The short-term rental (STR) sector is feeling the pressure amid staffing and revenue concerns, but property managers still predict modest growth in the coming year.
Findings were published in Key Data’s Vacation Rental Industry Outlook 2026, which included responses from approximately 250 property management professionals across the U.S. representing over 43,000 properties. CEOs, revenue managers, marketing professionals, general managers and owners were part of the survey pool.
With competition already tough and set to become even more intense in 2026, revenue is top of mind, but the outlook is relatively optimistic. Roughly 60% of property managers predict modest growth in revenue, compared to 28% who anticipate flat growth and 9% who predict significant growth.
Comparatively, just 18% predict a modest decline, with no respondents predicting a significant decline. An added layer comes from property owners, with managers reporting that financial performance is the top factor in their decision to remain in a management program.
When it comes to the barriers to growth, 73% of respondents cited operations and staffing challenges, as well as revenue and market pressures, as the most likely to limit their ability to hit 2026 targets. External factors such as regulatory and legal issues were also cited by 43%.
Some of the top regulatory concerns were cited as strict permitting or licensing requirements (47%), high or increasing occupancy taxes and tourism fees (38%) and pushback or pressure from local residents or associations (30%).
“The data makes clear that property managers are feeling the pressure as they head into 2026. Staffing shortages, revenue concerns and regulation are weighing heavily on the sector,” said Melanie Brown, VP of data analytics and insights at Key Data.
Phocuswright research published in March also highlighted regulation concerns in the sector, with 47% of STR agreeing or strongly agreeing that regulations “have already forced them to alter their business model in some capacity” and 56% agreeing or strongly agreeing that they “fear regulation will affect their ability to continue operating successfully.”

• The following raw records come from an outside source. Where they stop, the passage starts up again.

Ga 4.894 6.38 8.578
Ga 1.808 7.144 8.6
Ga 10.186 7.904 8.642
Ga 7.112 8.685 8.617
Ga 4.035 9.43 8.58
Ga 0.926 10.196 8.564
Ga 9.341 10.948 8.626
N 3.635 1.019 10.444
N 5.817 3.27 10.438
N 6.698 0.209 10.508
N 2.761 4.05 10.476
N 7.976 5.6 10.529
N 4.875 6.371 10.548
N 4.028 9.427 10.541
N 0.929 10.194 10.505
N 0.565 1.767 10.565
N 8.892 2.494 10.552
N 11.104 4.863 10.649
N 1.797 7.126 10.586
N 10.188 7.892 10.606
N 7.11 8.691 10.573
N 9.378 10.947 10.594
Ga 7.547 3.796 11.04
Ga 8.438 0.676 11.144
Ga 5.395 1.505 11.114
Ga 2.367 2.28 11.11
Ga 10.676 3.034 11.065
Ga 4.528 4.543 11.09
Ga 1.466 5.292 11.126
Ga 6.663 6.907 11.124
Ga 0.47 8.444 11.14
Ga 2.703 10.727 11.056
Ga 11.579 -0.017 11.25
Ga 3.561 7.667 11.183
Ga 9.704 6.129 11.287
Ga 8.873 9.171 11.326
Ga 5.769 9.952 11.255
O 2.51 11.016 12.847
O 5.385 1.286 12.912
O 10.624 2.766 12.922
O 7.531 3.677 12.916
O 4.822 4.226 12.915
H 8.845 9.263 12.885
O 2.507 2.397 13.013
O 2.071 5.256 12.956
O 6.42 6.895 12.975
O 0.665 8.571 13.03
O 0.362 0.06 13.136
O 8.327 0.595 13.075
O 9.311 6.218 13.073
O 3.4 7.851 13.078
O 5.66 9.922 13.123
Hf 8.828 2.459 13.87
Hf 0.717 1.904 13.978
Hf 1.568 7.003 13.95
Hf 3.978 0.783 14.114
Hf 6.445 5.103 14.065
Hf 5.15 8.03 14.165
Hf 3.36 4.311 14.29
Hf 1.274 10.167 14.333
O 4.709 6.021 14.596
Hf 6.947 11.043 14.603
O 0.013 5.933 14.742
O 9.03 4.056 15.045
Hf 9.472 6.146 15.004
O 6.85 8.978 14.958
O 3.143 10.405 15.125
O 1.933 0.785 15.154
O 1.529 3.359 15.245
O 10.515 1.799 15.38
O 4.042 2.5 15.383
O 5.631 0.353 15.497
O 7.807 1.678 15.503
O 2.457 5.8 15.525
O 1.516 8.229 15.528
O 7.469 6.27 15.553
O 6.066 4.067 15.755
O -0.075 10.133 15.827
O 8.605 10.688 15.878
O 4.321 8.342 16.122
O 9.729 7.907 16.213
Hf 0.722 4.881 16.4
Hf 7.868 8.79 16.638
Hf 10.759 0.138 16.677
Hf 6.051 2.192 16.655
Hf 4.263 10.359 16.814
Hf 2.6 2.107 16.911
Hf 9.389 3.091 16.882
O 9.99 5.228 16.855
Hf 3.005 7.121 17.035
O 6.286 10.115 17.121
Hf 0.018 8.527 17.201
O 4.626 5.76 17.299
Hf 6.685 5.403 17.402
O 0.778 6.538 17.533
O 3.587 0.44 17.631
O 0.907 1.251 17.609
O 7.562 3.394 17.562
O 2.318 4.08 17.616
O 11.31 3.617 17.73
O 6.933 7.436 17.879
O 2.031 8.851 17.928
O 4.434 2.766 18.049
O 9.867 1.392 18.064
O 10.68 10.173 18.2
O 6.117 0.854 18.291
O 8.237 9.497 18.649
Hf 3.866 4.695 18.832
O 8.405 5.717 18.84
O 4.421 9.8 18.815
Hf 10.359 5.518 18.88
O 3.13 6.672 19.092
O 10.427 7.571 19.104
Hf 6.409 10.495 19.143
Hf 11.517 2.192 19.244
O 5.896 4.781 19.224
Hf 4.387 1.099 19.542
O 10.05 3.627 19.716
Hf 7.926 7.533 19.701
Hf 2.84 8.982 19.752
O 2.469 2.178 19.884
Hf 9.664 10.409 19.939
O 8.377 0.09 20.381
O 11.32 0.546 20.398
O 6.454 8.85 20.394
O 2.388 10.835 20.362
O 5.758 -0.009 20.682
O 5.56 2.444 20.664
O 1.529 4.984 20.755
O 1.372 7.815 20.812
O 4.005 4.676 21.007
O 9.069 8.695 20.989
O 10.126 5.84 21.072
O 3.993 7.962 21.129
Hf 6.187 4.355 21.159
O 6.888 6.426 21.188
O 11.245 9.813 21.186
O 0.257 2.851 21.3
O 7.941 3.332 21.288
Hf 10.863 7.78 21.288
Hf 7.113 1.274 21.427
Hf 2.703 6.42 21.428
Hf 1.429 -0.076 21.636
Hf 2.21 3.288 21.574
Hf 10.012 3.874 21.723
Hf 5.786 8.019 22.059
O 3.302 1.237 22.168
H 8.238 5.787 22.645
H 9.741 10.899 22.66

A periodic cell (Ga75H3Hf36N75O73, net moment 1 μB), relaxed in HSE06:
262
Lattice="11.4785 0 0 -0.4415 11.47 0 0.3635 -0.1144 23.3649" pbc="T T T"
N 6.712 0.425 0.073
N 8.949 2.607 0.093
N 5.771 3.395 0.073
N 2.562 3.988 0.118
N 4.887 6.391 0.121
N 1.828 7.027 0.128
N 10.241 7.873 0.096
N 0.982 10.251 0.108
N 0.542 1.587 0.204
N 10.973 4.724 0.156
N 6.989 8.639 0.205
N 4.16 9.344 0.211
N 8.002 5.642 0.273
N 9.32 10.925 0.328
N 3.638 0.975 0.51
Ga 4.366 4.579 0.72
Ga 0.545 8.424 0.699
Ga 8.808 9.078 0.721
Ga 2.784 10.574 0.745
Ga 8.478 0.849 0.781
Ga 5.392 1.644 0.839
Ga 10.724 2.916 0.837
Ga 7.543 3.794 0.777
Ga 1.254 5.271 0.797
Ga 9.827 6.11 0.825
Ga 5.83 10.081 0.839
Ga 2.215 2.216 0.885
Ga 6.624 6.864 0.945
Ga 3.546 7.607 0.884
Ga -0.35 11.385 0.995
N 8.461 0.766 2.749
N 4.435 4.58 2.719
N 0.505 8.394 2.703
N 8.874 9.138 2.723
N 5.373 1.547 2.786
N 2.252 2.268 2.833
N 10.668 3.008 2.8
N 7.567 3.819 2.751
N 1.348 5.324 2.761
N 9.77 6.105 2.78
N 6.658 6.86 2.848
N 3.569 7.623 2.813
N 5.819 9.979 2.792
N 2.72 10.665 2.753
N -0.383 11.414 2.889
Ga 6.703 0.277 3.419
Ga 3.599 0.985 3.389
Ga 8.891 2.539 3.409
Ga 5.788 3.34 3.387
Ga 2.687 4.066 3.4
Ga 11.078 4.807 3.413
Ga 8.013 5.592 3.427
Ga 4.88 6.339 3.425
Ga 1.79 7.109 3.397
Ga 10.217 7.897 3.38
Ga 7.124 8.669 3.409
Ga 4.051 9.42 3.398
Ga 0.973 10.139 3.424
Ga 9.299 10.914 3.411
Ga 0.494 1.75 3.465
N 3.597 0.992 5.347
N 5.799 3.313 5.344
N 6.696 0.243 5.363
N 0.491 1.762 5.404
N 8.893 2.529 5.373
N 2.7 4.068 5.361
N 11.086 4.821 5.377
N 8.007 5.595 5.379
N 4.905 6.357 5.372
N 1.808 7.114 5.362
N 10.211 7.888 5.353
N 7.126 8.651 5.366
N 4.042 9.407 5.357
N 0.949 10.16 5.378
N 9.318 10.928 5.366
Ga 8.456 0.74 6.01
Ga 5.365 1.514 5.962
Ga 2.272 2.271 5.975
Ga 10.654 3.044 6.03
Ga 7.569 3.807 5.992
Ga 4.47 4.575 5.987
Ga 1.372 5.335 6.006
Ga 9.775 6.108 6.009
Ga 6.674 6.873 6.003
Ga 3.576 7.631 5.995
Ga 0.489 8.383 6.015
Ga 8.886 9.151 6.019
Ga 5.803 9.924 5.994
Ga 2.718 10.678 5.989
Ga 11.089 11.437 5.994
N 11.533 -0.017 7.948
N 5.38 1.497 7.904
N 2.276 2.271 7.922
N 7.581 3.801 7.945
N 4.485 4.573 7.931
N 5.799 9.913 7.945
N 2.713 10.678 7.939
N 8.463 0.726 7.964
N 10.666 3.048 8.004
N 1.376 5.335 7.974
N 9.772 6.104 7.973
N 6.673 6.876 7.966
N 3.575 7.628 7.958
N 0.483 8.384 7.974
N 8.889 9.157 7.978
Ga 3.614 1.002 8.53
Ga 5.803 3.276 8.528
Ga 2.724 4.05 8.541
Ga 6.686 0.218 8.579
Ga 0.529 1.751 8.588
Ga 8.887 2.506 8.579
Ga 11.09 4.848 8.635
Ga 7.998 5.597 8.581
Ga 4.902 6.357 8.589
Ga 1.816 7.123 8.604
Ga 10.193 7.884 8.642
Ga 7.121 8.664 8.629
Ga 4.04 9.411 8.59
Ga 0.938 10.183 8.561
Ga 9.35 10.93 8.634
N 6.696 0.201 10.525
N 3.638 1.01 10.454
N 5.813 3.256 10.454
N 2.759 4.039 10.479
N 7.977 5.588 10.533
N 4.027 9.418 10.546
N 0.933 10.196 10.498
N 0.563 1.764 10.563
N 8.889 2.484 10.552
N 11.102 4.855 10.647
N 4.877 6.356 10.556
N 1.796 7.118 10.587
N 10.187 7.881 10.601
N 7.112 8.677 10.583
N 9.376 10.937 10.599
Ga 5.392 1.492 11.149
Ga 2.365 2.269 11.12
Ga 10.671 3.026 11.069
Ga 7.546 3.785 11.052
Ga 4.523 4.529 11.111
Ga 1.465 5.282 11.13
Ga 6.665 6.894 11.14
Ga 0.468 8.448 11.122
Ga 2.704 10.72 11.077
Ga 8.438 0.669 11.162
Ga 3.563 7.657 11.188
Ga 11.578 -0.02 11.251
Ga 9.702 6.121 11.294
Ga 8.876 9.16 11.333
Ga 5.769 9.94 11.265
O 5.361 1.278 12.949
O 10.597 2.78 12.918
O 7.517 3.678 12.923
O 4.796 4.223 12.936
O 2.054 5.271 12.946
H 8.854 9.249 12.889
O 2.504 11.028 12.861
O 2.495 2.398 13.016
O 6.411 6.889 12.983
O 0.643 8.62 12.998
O 0.338 0.082 13.123
O 8.307 0.607 13.086
O 9.281 6.235 13.072
O 3.397 7.862 13.074
O 5.647 9.918 13.126
Hf 8.815 2.465 13.899
Hf 1.545 7.045 13.905
Hf 0.697 1.932 13.986
Hf 6.43 5.094 14.085
Hf 3.924 0.827 14.159
Hf 5.149 8.039 14.177
Hf 3.338 4.339 14.325
Hf 1.237 10.203 14.335
O 4.703 6.03 14.608
Hf 6.892 11.083 14.623
O 11.454 5.99 14.704
Hf 9.441 6.178 15.008
O 6.826 9.006 14.979
O 1.883 0.806 15.147
O 9.002 4.087 15.053
O 1.484 3.414 15.205
O 3.091 10.459 15.164
O 10.471 1.834 15.369
O 3.976 2.534 15.439
O 2.427 5.9 15.445
O 5.577 0.391 15.537
O 7.757 1.696 15.502
O 1.467 8.282 15.484
O 7.443 6.282 15.552
O 6.037 4.083 15.778
O -0.138 10.16 15.804
O 8.559 10.733 15.868
O 4.297 8.385 16.104
O 9.697 7.939 16.222
Hf 0.708 4.949 16.347
Hf 10.734 0.18 16.679
Hf 6.024 2.217 16.708
Hf 7.852 8.867 16.659
Hf 9.391 3.137 16.902
O 9.989 5.259 16.862
Hf 4.207 10.398 16.851
Hf 2.553 2.203 17.036
Hf 2.995 7.139 17.007
O 6.247 10.172 17.132
Hf 0.002 8.581 17.176
O 4.66 5.855 17.31
O 2.415 4.315 17.407
Hf 6.692 5.449 17.41
O 0.857 1.226 17.55
O 0.741 6.599 17.512
O 7.558 3.436 17.574
O 3.559 0.509 17.704
O 11.381 3.63 17.659
O 6.936 7.49 17.882
O 2.052 8.897 17.872
O 9.831 1.437 18.046
O 4.443 2.833 18.08
O 10.641 10.199 18.193
O 6.094 0.904 18.35
O 8.204 9.572 18.669
Hf 3.847 4.735 18.799
O 8.419 5.777 18.834
O 4.428 9.808 18.831
Hf 10.387 5.596 18.876
O 3.095 6.729 19.071
O 10.422 7.63 19.122
Hf 11.551 2.251 19.209
O 5.885 4.838 19.237
Hf 6.373 10.559 19.163
O 2.229 2.605 19.373
Hf 4.292 1.153 19.643
O 10.077 3.693 19.667
Hf 7.919 7.585 19.703
Hf 2.848 8.947 19.719
Hf 9.653 10.478 19.952
O 11.394 0.572 20.339
O 2.345 10.759 20.327
O 8.353 0.156 20.423
O 6.441 8.899 20.425
O 5.705 0.046 20.729
O 5.54 2.5 20.685
O 1.419 5.087 20.694
O 1.35 7.883 20.832
O 3.938 4.707 20.961
O 9.042 8.742 20.993
Hf 6.174 4.398 21.148
O 10.097 5.88 21.078
O 3.992 7.939 21.134
O 6.894 6.454 21.179
O 11.176 9.863 21.232
O 0.241 2.865 21.296
O 7.936 3.391 21.279
Hf 10.84 7.835 21.293
Hf 2.194 3.328 21.442
Hf 2.642 6.438 21.407
Hf 7.078 1.321 21.477
O 2.982 1.454 21.476
Hf 1.46 -0.04 21.638
Hf 10.011 3.907 21.688
Hf 5.781 8.017 22.056
H 8.264 5.761 22.647
H 9.799 10.811 22.685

To achieve 2026 goals, property managers ranked operational focus as the top priority, followed by marketing focus, guest experience focus, portfolio management focus and technology focus. Even though tech is at the bottom of the list, however, it’s not being ignored; Key Data also found that 95% of property owners are using a property management system “confirming it as the non-negotiable backbone of operations.”
“What we also see is a shift in priorities: Managers are putting operations and efficiency ahead of expansion and leaning more on data to make decisions. It reflects a market that is bracing for tougher conditions while still looking for steady, sustainable growth,” Brown said.
The report further pointed out that operates are “planning around staffing, revenue pressures and competition rather than betting on outsized ADR growth.”
According to survey findings, almost half of property managers (43%) expect ADRs to remain flat, while 38% anticipate modest growth and 18% predict modest decline.
The role of OTAs
With ongoing conversations surrounding online travel agencies (OTAs), Key Data also revealed the top players among property managers, with 67% reporting that they plan to rely on these companies the same amount, 19% expecting to rely on them less and 11% expecting to rely on them more.
“This balance shows OTAs are deeply entrenched but not expanding, with diversification into direct booking slowly gaining traction,” the report reads.
Vrbo and Airbnb are used the most often, by 97% and 90%, respectively. Booking.com was cited by 73% and noted as growing in international and urban markets, while 66% reported the use of other, unspecified OTAs.